As food pantry organizers, volunteers, and staff members, one of the most important things we can do is to be open to new and better approaches to helping the people we serve. This story comes to us from John Arnold, from the early days of the Waste-Not Want-Not research that ultimately culminated in the publication of Charity Food Programs That Can End Hunger in America.
One time the Waste Not Want Not researchers were calling on a pantry on the north side of Grand Rapids that they had heard was giving out totally inadequate amounts of food to people it served. They went and met with the director, who upon hearing the concern that she wasn’t giving out more food affirmed that the reason that was the case was that she and her pantry simply couldn’t afford to give out larger quantities, that they could barely keep up with what they were doing as it is.

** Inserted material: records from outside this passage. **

Within ML-DFT-HSE06, orthorhombic Ca3As4 (space group Fdd2, #43) is found to have a refractive index of 3.28. orthorhombic MgGe3O6 (space group Cmmm, #65) was studied in ML-DFT-r2SCAN, where its refractive index equals 2.04. Within ML-DFT-r2SCAN, tetragonal SrBa2Ge2O7 (space group P-421m, #113) is found to have a refractive index of 1.75. Within ML-r2SCAN, of the electrons alone, at long wavelengths, rhombohedral Ba3VO8As (space group R3, #146) is found to have a refractive index of 1.82. Within ML-DFT-HSE06, KCdPO4 (space group Pnma) is found to have a refractive index of 1.644. monoclinic Sc4IrO8 (space group C2/m, #12) was studied in ML-DFT-HSE06, where its refractive index equals 2.16. Within ML-DFT-r2SCAN, rhombohedral Rb3TeO3F3 (space group R3, #146) is found to have a refractive index of 1.528. Ba3As5O14N (space group Pc) was studied in ML-r2SCANh, of the electrons alone, at long wavelengths, where its refractive index equals 1.72. Within ML-DFT-HSE06, cubic AlAgCs2F6 (space group Fm-3m, #225) is found to have a refractive index of 1.516. Within ML-DFT-HSE06, rhombohedral SiSn2Sb4 (space group R-3, #148) is found to have a refractive index of 4.14. tetragonal VNdO4 was studied in ML-DFT-r2SCAN, where its refractive index equals 1.97. Within ML-DFT-HSE06, TaRuO4 (space group I41md) is found to have a refractive index of 2.71.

| Crystal | Symmetry | System | Theory | Remark | Result |
|---|---|---|---|---|---|
| B8Ba4MnO24Ti3 | R-3c, no. 167 | - | ML-DFT-HSE06 | - | estimated band gap 3.44 eV |
| Al2RuW | Fm-3m, no. 225 | (331) slab | ML-DFT-r2SCAN | - | work function φ 4.61 eV |
| C17H19ClO | P-1, no. 2 | - | ML-evGW0 | - | estimated band gap 5.95 eV |
| Bi2CdO4 | C2/m | (100) surface | ML-r²SCAN+rVV10 | - | surface formation energy 0.33 J/m2 |
| AlCs2F6Na | Fm-3m, no. 225 | - | ML-DFT-r2SCAN | - | m_e* 0.46 m₀ |
| amorphous Ti78B9Si13 | - | - | ML-DFT-r2SCAN | a learned potential made the glass | ρ 4.45 g/cc |
| BaMgSi | Pnma | Ba and Mg on each other's sites, charge: 0 | ML-DFT-r2SCAN | - | formation energy of a close antisite pair 1.92 eV |
| CdCu3S5Sb | P21, no. 4 | - | ML-r²SCAN+rVV10 | - | B_0 73 GPa |
| AlSb/In0.75Al0.0625Ga0.1875As0.375Sb0.625, (001) orientation, at the in-plane lattice constant of AlSb | - | - | ML-HSE06+SOC | this method failed a lab check | conduction band offset (In0.75Al0.0625Ga0.1875As0.375Sb0.625 relative to AlSb) -1.03 eV |
| CuLiRbSbSnTe5 | P2221, no. 17 | (100) slab | ML-DFT-r2SCAN | - | ionization potential (IP) 4.69 eV |
| MnPd3Si2 | C2/m, no. 12 | (001) slab | ML-DFT-r2SCAN | - | surface formation energy 1.36 J/m2 |
| CdF2 | Fm-3m, no. 225 | migration of the Cd interstitial, ion charge: 2, path: the easiest | ML-r²SCAN on a learned potential's paths | - | migration barrier 0.82 eV |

{"compound": "TiCo7As2", "space_group": "I4/mmm", "method": "ML-r²SCAN", "interband ε2 (0.75 eV)": 43.9}
{"compound": "SrAcN4", "space_group": "C2", "method": "ML-r²SCAN", "interband ε2 (0.75 eV)": 8.5}
{"compound": "AuIrSr₂N", "space_group": "P4/mmm, No. 123", "method": "ML-r²SCAN", "interband ε2 (0.75 eV)": 9.5}
{"compound": "Rh₅TaTi₂", "space_group": "Pbam, No. 55", "method": "ML-r²SCAN", "interband ε2 (0.75 eV)": 51}
{"compound": "Al₅Ta₁₉SiGe₃", "space_group": "Pm3̄, No. 200", "method": "ML-r²SCAN", "interband ε2 (0.75 eV)": 40.2}
{"compound": "RhSnCu₂Ta₂Zr", "space_group": "P1̄, No. 2", "method": "ML-r²SCAN", "interband ε2 (0.75 eV)": 42.6}
{"compound": "Sr4Hf2ZrNi3Sn8", "space_group": "Cm", "method": "ML-r²SCAN", "interband ε2 (0.75 eV)": 29.4}
{"compound": "MnCoSiGa", "space_group": "F4̄3m, No. 216", "method": "ML-r²SCAN", "interband ε2 (0.75 eV)": 20.3}
{"compound": "V₂La₃Si₃", "space_group": "Cmcm, No. 63", "method": "ML-r²SCAN", "interband ε2 (0.75 eV)": 28.9}
{"compound": "Ga₂LaCa₂", "space_group": "Immm, No. 71", "method": "ML-r²SCAN", "interband ε2 (0.75 eV)": 33.4}
{"compound": "Pt₄Ba", "space_group": "I4/mmm, No. 139", "method": "ML-r²SCAN", "interband ε2 (0.75 eV)": 40.7}
{"compound": "Mg4Pt2OSi", "space_group": "P-6m2", "method": "ML-r²SCAN", "interband ε2 (0.75 eV)": 13.0}
{"compound": "La3Fe4Sn4", "space_group": "I-43m", "method": "ML-r²SCAN", "interband ε2 (0.75 eV)": 34.8}
{"compound": "Bi₆GaIn₁₃Al", "space_group": "P4̄2m, No. 111", "method": "ML-r²SCAN+rVV10", "interband ε2 (0.75 eV)": 98}
{"compound": "AlRu₄Ta₃", "space_group": "P6̄2m, No. 189", "method": "ML-r²SCAN", "interband ε2 (0.75 eV)": 28.1}
{"compound": "Cu3As", "space_group": "P-421m", "method": "ML-r²SCAN", "interband ε2 (0.75 eV)": 34.0}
# Properties predicted by machine learning for real and hypothetical materials

Ag<sub>2</sub>CdSiTe<sub>4</sub> (space group I-42m, No. 121), Ag hopping between interstitial positions, ion charge: 1, path: the easiest by ML-HSE06 on a learned potential's paths → activation energy for migration 0.22 eV
VCuAl (space group P4/nmm, No. 129), Al hopping between interstitial positions, path: the easiest by ML-r2SCAN on a learned potential's paths → activation energy for migration 0.42 eV
Ba<sub>2</sub>Nb<sub>2</sub>SO<sub>10</sub> (space group Pbca, No. 61), Ba vacancy hopping, ion charge: 2, path: the easiest by ML-r2SCAN on a learned potential's paths → activation energy for migration 1.42 eV
MgAl<sub>6</sub>Nb<sub>6</sub>O<sub>18</sub> (space group R-3, No. 148), O vacancy hopping, ion charge: -2, path: the easiest by ML-r2SCAN on a learned potential's paths → activation energy for migration 1.47 eV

In the midst of all this, our researchers, looking at the food she had on her shelves, realized that the majority of it appeared to have been purchased at stores, wholesale or retail. Everything in sight was canned, packaged, shelf-stable: canned fruits, and canned vegetables, canned this and canned that. Shelf-stable but also very expensive and not making use of the Food Bank. In particular, not making use of the quantities of fresh fruits and vegetables that we were dispensing to agencies for a handling fee of only three cents per pound. So they suggested that she try a strategy which ultimately ended up being one of the key practices recommended by their research in Charity Food Programs That Can End Hunger in America: to stretch the pantry’s money and simultaneously increase the amount of food being given out by making use of the fresh fruits and vegetables available from the Food Bank.